We bet Ellen DeGeneres will plug her new CBS sitcom when she emcees that network's presentation of the 53rd Annual Emmy Awards (Sun., Sept. 16, 8 p.m. ET). Otherwise, no wagering—but here are the winners we'd like to see.
Law & Order (NBC)
The Practice (ABC)
The Sopranos (HBO)
The West Wing (NBC)
The West Wing slipped a bit after last year's win, but The Sopranos was as compelling as ever with its mixture of domestic conflict, mordant humor and Machiavellian Mob maneuvering. In the category of best writing for a drama series, four of the five nominations went to The Sopranos. Quite a statement.
Everybody Loves Raymond (CBS)
Malcolm in the Middle (FOX)
Sex and the City (HBO)
Will & Grace (NBC)
Though it's not the hippest, sexiest or wildest comedy in the field, Everybody Loves Raymond deserves its first top honor for delivering five seasons of solid laughs. Malcolm in the Middle, the only nominee not on last year's list, rates runner-up recognition for taking family dynamics to the next level of lunacy.
Andre Braugher, Gideon's Crossing (ABC)
Dennis Franz, NYPD Blue (ABC)
James Gandolfini, The Sopranos (HBO)
Rob Lowe, The West Wing (NBC)
Martin Sheen, The West Wing (NBC)
Watching Gandolfini as Tony Soprano calls to mind those old movie ads—"Paul Newman is Hud"—that suggested a star's performance was more than mere play-acting. Every word and gesture seems real, even as the Mafioso lies to his wife, rationalizes to his shrink and mourns those he has murdered. Sheen remains presidential and Franz is perennially worthy. Braugher is always good, though his defunct show could have been better. But to deny Gandolfini his second Emmy would be an act of disrespect.

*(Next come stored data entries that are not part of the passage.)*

O -8.882 -4 -9.757
Sr -13.636 1.059 -9.784
O -8.84 1.873 -9.832
O -1.768 1.058 -9.744
O -1.763 -4.732 -9.639
O -2.444 -1.985 -9.091
Sr -4.651 -1.106 -8.768
O -9.248 -0.954 -8.827
O -1.972 3.945 -8.773
O -9.14 4.87 -8.828
O -4.469 -3.769 -8.591
O -11.324 0.98 -8.579
O -4.274 2.118 -8.589
Sr -4.252 4.729 -8.555
Sr -11.42 4.14 -8.546
Sr -11.508 -1.681 -8.421
Ge -7.592 -1.322 -8.443
Ge -0.275 4.223 -8.406
Ge -7.468 4.564 -8.413
Ge -0.254 -1.738 -8.197
O -6.771 0.164 -7.841
O -13.867 2.699 -7.81
O -13.724 -3.287 -7.743
O -13.611 -0.37 -7.533
O -7.29 -2.593 -7.264
Fe -2.326 -1.724 -7.321
Sr -9.002 1.365 -7.275
O -7.211 3.194 -7.341
Sr -1.826 1.582 -7.236
O -3.696 -0.212 -6.496
Sr -5.434 1.757 -6.354
O -10.774 -2.902 -6.295
Sr -12.48 1.241 -6.252
O -10.72 3.025 -6.341
O -10.042 -0.189 -5.674
O -2.907 3.103 -5.662
O -2.752 -2.592 -5.608
Ge -10.921 -1.633 -5.071
Ge -3.828 -1.217 -5.021
O -0.565 1.238 -5.021
O -7.765 1.648 -4.995
Sr -7.773 -1.595 -4.939
Sr -0.54 -1.304 -4.791
O -5.355 -2.006 -4.69
O -12.485 -0.956 -4.635
O -5.175 0.896 -3.963
O -12.345 2.006 -3.773
O -9.98 -2.074 -3.607
O -2.879 -0.729 -3.6
Sr -10.06 1.193 -3.544
Ge -6.83 1.338 -3.512
Ge -14.023 1.585 -3.482
Sr -2.932 1.786 -3.468
O -7.56 -0.098 -2.734
O -14.303 0.227 -2.397
Sr -5.308 -1.288 -2.219
O -10.711 0.057 -1.38
O -4.147 0.281 -0.701

One interstitial Fe atom (FeGe16O64Sr32, charge -2, atomic moments summing to 2 μB), loosely relaxed in r2SCAN:
113
Lattice="0 5.8769 -9.9359 0 -5.8769 -9.9359 -14.3062 0 0" pbc="T T T"
O -0.051 -0.403 -17.058
O -7.011 -0.073 -17.088
Sr -9.025 1.387 -17.131
Sr -1.762 1.459 -17.019
O -3.601 -0.246 -16.351
Sr -5.427 1.666 -16.206
Sr -12.541 1.119 -16.139
O -10.139 -0.095 -15.5
O -3.19 2.504 -15.357
Ge -10.94 -1.608 -14.978
Sr -7.791 -1.558 -15.001
Ge -3.812 -1.414 -15.047
Sr -0.695 -1.349 -14.778
O -7.797 1.882 -14.805
O -5.461 -1.939 -14.739
O -0.593 1.177 -14.734
O -12.589 -1.109 -14.629
O -5.248 0.957 -13.723
O -12.337 1.986 -13.72
O -10.021 -2.105 -13.534
O -2.966 -0.905 -13.535
Sr -10.041 1.337 -13.445
Ge -6.889 1.44 -13.335
Ge -13.984 1.576 -13.257
Sr -2.9 1.566 -13.259
O -0.511 -2.847 -12.65
O -7.727 -0.023 -12.734
O -0.398 3.065 -12.589
O -7.189 -3.087 -12.464
Sr -5.405 -1.259 -12.281
O -6.952 2.811 -12.218
Sr -12.53 -1.636 -12.14
O -14.228 0.229 -12.136
Sr -12.466 4.345 -12.104
O -3.781 -2.899 -11.289
Sr -8.995 -1.697 -11.301
O -10.854 0.075 -11.315
O -3.552 2.952 -11.258
Sr -8.84 4.212 -11.271
Sr -1.734 4.708 -11.2
Sr -1.825 -1.257 -11.092
O -11.221 2.87 -10.723
O -11.386 -3.094 -10.56
O -4.36 0.306 -10.606
Sr -6.541 -4.39 -10.315
Ge -10.473 1.357 -10.148
Ge -10.522 -4.575 -10.041
O -6.813 -1.778 -10.045
Ge -3.397 1.704 -9.991
O -8.796 1.818 -9.962
Sr -13.747 -4.364 -9.886
Ge -3.324 -4.043 -9.948
Sr -6.45 1.829 -9.885
O -6.491 4.686 -9.855
O -8.869 -4.033 -9.754
O -13.997 -1.587 -9.807
O -13.621 4.793 -9.847
Sr -13.641 1.023 -9.735
O -1.789 1.019 -9.726
O -1.784 -4.914 -9.581
O -2.595 -2.448 -8.996
Sr -4.742 -1.426 -8.815
O -9.301 -0.988 -8.834
O -1.89 3.87 -8.795
O -9.137 4.814 -8.81
O -4.643 -4.19 -8.699
Sr -4.137 4.884 -8.719
O -11.274 1.096 -8.59
O -4.306 2.379 -8.617
O -11.375 -5.033 -8.54
Ge -7.639 -1.378 -8.502
Sr -11.41 4.134 -8.545
Sr -11.536 -1.708 -8.39
Ge -0.229 4.28 -8.405
Ge -7.458 4.58 -8.349
Ge -0.279 -1.655 -8.019
O -6.816 0.093 -7.892
O -13.758 2.767 -7.835
O -13.755 -3.253 -7.652
O -7.144 3.021 -7.595
O -13.421 -0.358 -7.523
O -7.293 -2.651 -7.331
Fe -2.445 -1.234 -7.308
Sr -8.99 1.358 -7.345
O -3.684 0.075 -7.204
Sr -1.798 1.732 -7.222
Sr -5.365 1.658 -6.42
O -10.777 -2.883 -6.258
O -10.661 3.074 -6.319
Sr -12.439 1.298 -6.227
O -10.035 -0.147 -5.703
O -2.919 2.966 -5.507
Ge -3.533 -1.596 -5.305
Ge -10.883 -1.589 -5.057
Sr -7.694 -1.503 -5.065
O -7.768 1.652 -5.085
O -5.3 -1.713 -5.02
O -0.478 1.306 -5.027
Sr -0.5 -1.263 -4.755
O -12.439 -0.916 -4.588
O -5.171 1.041 -3.924
O -2.843 -1.004 -3.701
O -12.31 2.006 -3.689
O -9.926 -2 -3.602
Sr -10.013 1.222 -3.553
Ge -6.842 1.427 -3.588
Ge -14.004 1.619 -3.453
Sr -2.954 1.604 -3.321
O -7.524 -0.012 -2.757
Sr -5.15 -1.243 -2.464
O -0.046 0.235 -2.42
O -10.676 0.092 -1.389
O -3.916 0.329 -1.024

One interstitial Fe atom (FeGe16O64Sr32, charge -4, atomic moments summing to 2 μB), loosely relaxed in r2SCAN:
113
Lattice="0 5.8769 -9.9359 0 -5.8769 -9.9359 -14.3062 0 0" pbc="T T T"
O -11.179 0.719 -18.464
O -6.541 0.028 -17.733
Sr -8.89 1.127 -17.214
O -0.157 -0.376 -16.99
O -3.579 -0.037 -16.256
Sr -12.334 0.919 -16.272
Sr -5.382 1.724 -16.21
O -10.038 -0.49 -15.641
Ge -3.835 -1.271 -15.013
Ge -11.056 -1.902 -14.908
Sr -7.908 -1.732 -14.894
O -7.706 1.467 -14.902
Sr -0.521 -1.409 -14.767
O -5.502 -1.77 -14.703
O -0.761 1.155 -14.723
O -12.435 -0.809 -14.551
O -12.321 -3.343 -14.082
O -5.128 1.019 -13.724
Sr -10.1 1.219 -13.714
O -12.359 1.997 -13.716
O -9.97 -2.228 -13.497
O -2.896 -0.941 -13.512
Sr -2.867 1.702 -13.456
Ge -6.832 1.232 -13.372
Ge -14.022 1.611 -13.369
O -7.508 -0.244 -12.647
O -0.446 3.101 -12.647
O -0.143 -2.809 -12.501
O -7.059 -3.273 -12.268
O -7.192 2.602 -12.319
Sr -5.283 -1.423 -12.188
O -14.169 0.278 -12.217
Sr -12.45 4.283 -12.159
Sr -12.393 -1.505 -12.117
O -10.548 0.093 -11.428
O -3.668 2.967 -11.356
O -3.437 -2.952 -11.256
Sr -8.868 -1.841 -11.302
Sr -8.949 4.091 -11.337
Sr -1.78 4.722 -11.205
Sr -1.556 -1.212 -11.136
O -11.391 -3.184 -10.608
O -4.438 0.239 -10.604
O -11.322 2.782 -10.64
Ge -3.468 1.677 -10.168
Ge -10.484 -4.631 -10.072
Sr -13.823 -4.15 -10.068
O -1.833 1.104 -10.115
Ge -10.464 1.293 -10.135
Ge -3.354 -4.216 -10.016
Sr -13.682 1.395 -9.96
O -13.749 5.001 -9.985
Sr -6.497 -4.302 -9.947
O -6.476 -1.778 -9.937
Sr -6.543 1.564 -9.941
O -6.393 4.082 -9.945
O -8.864 -3.983 -9.783
O -13.624 -1.316 -9.8
O -8.882 1.946 -9.705
O -1.81 -4.892 -9.531
O -9.036 -0.976 -8.877
O -8.952 4.896 -8.925
O -1.817 3.865 -8.803
O -1.83 -1.818 -8.729
O -11.348 0.8 -8.677
O -4.329 -3.742 -8.596
O -4.233 2.14 -8.603
Sr -11.359 -1.73 -8.513
Ge -7.387 -1.411 -8.452
Sr -4.149 -1.239 -8.533
Sr -11.2 4.083 -8.464
Ge -7.322 4.444 -8.473
Sr -4.124 4.7 -8.514
Ge -0.163 4.432 -8.444
Ge -0.185 -1.224 -8.092
O -0.185 0.575 -7.958
O -13.431 3.073 -7.976
O -13.594 -3.602 -7.751
O -6.641 0.067 -7.772
O -7.209 -2.79 -7.371
Sr -1.977 1.804 -7.307
O -7.214 3.106 -7.333
Sr -9.012 1.211 -7.241
Sr -1.628 -4.151 -7.116
Fe -13.289 -2.23 -6.462
Sr -12.648 1.171 -6.449
O -3.6 -0.058 -6.346
Sr -5.424 1.725 -6.254
O -10.696 2.834 -6.316
O -10.181 -3.21 -6.031
O -10.199 -0.366 -5.837
O -3.168 -2.853 -5.668
O -3.148 3.073 -5.656
Ge -11.223 -1.851 -5.318
Sr -8.09 -1.824 -5.079
Ge -3.924 -1.325 -5.14
O -0.609 1.71 -5.061
O -7.809 1.575 -4.968
O -5.603 -1.798 -4.867
Sr -0.686 -1.037 -4.629
O -12.839 0.114 -3.899
O -5.205 0.999 -3.818
Sr -10.383 0.978 -3.713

Lorraine Bracco, The Sopranos (HBO)
Amy Brenneman, Judging Amy (CBS)
Edie Falco, The Sopranos (HBO)
Marg Helgenberger, CSI (CBS)
Sela Ward, Once and Again (ABC)
In all fairness, castmates Bracco and Falco should have joint custody of this award. When psychiatrist Jennifer Melfi was sexually assaulted in a March episode, Bracco was unforgettably effective at conveying the character's pain, fear and rage. But again we bow to Falco for her well-rounded portrayal of a Mafia wife torn between conscience and comfort. While Carmela Soprano is trapped in a moral contradiction, Falco's work is a model of consistency. Ward, who won this category last year, merits an honorable mention.
Kelsey Grammer, Frasier(NBC)
John Lithgow, 3rd Rock from the Sun (NBC)
Eric McCormack, Will& Grace (NBC)
Frankie Muniz, Malcolm in the Middle (FOX)
Ray Romano, Everybody Loves Raymond (CBS)
A lead-actor Emmy would be a nice parting gift for Lithgow, the farceur extraordinaire whose series wrapped last spring after 5 ½ seasons. But come on, he and Grammer already have three apiece in this category. While the 15-year-old Muniz is engaging as a boy genius who's also a regular kid, maybe he should wait pick up an Emmy till he's licensed to drive it home. Finally, proper attention should be paid to Romano, whose timing and delivery get better and better.
Calista Fiockhart, Ally Mcbeal (FOX)
Patricia Heaton, Everybody Loves Raymond(CBS)
Jane Kaczmarek, Malcolm in the Middle (FOX)
Debra Messing, Will & Grace (NBC)
Sarah Jessica Parker, Sex and the City (HBO)
Frankly, we might well go for Heaton if she hadn't taken this category last year. But a share-the-wealth impulse leads us to choose between Parker, irresistible as a vulnerable woman-about-town, and Kaczmarek as the loving but fearsome mom who can freeze her raucous brood's blood by screaming, "Boyyzzz!" Better give a slight edge to Kaczmarek or else she'll ground us for a month.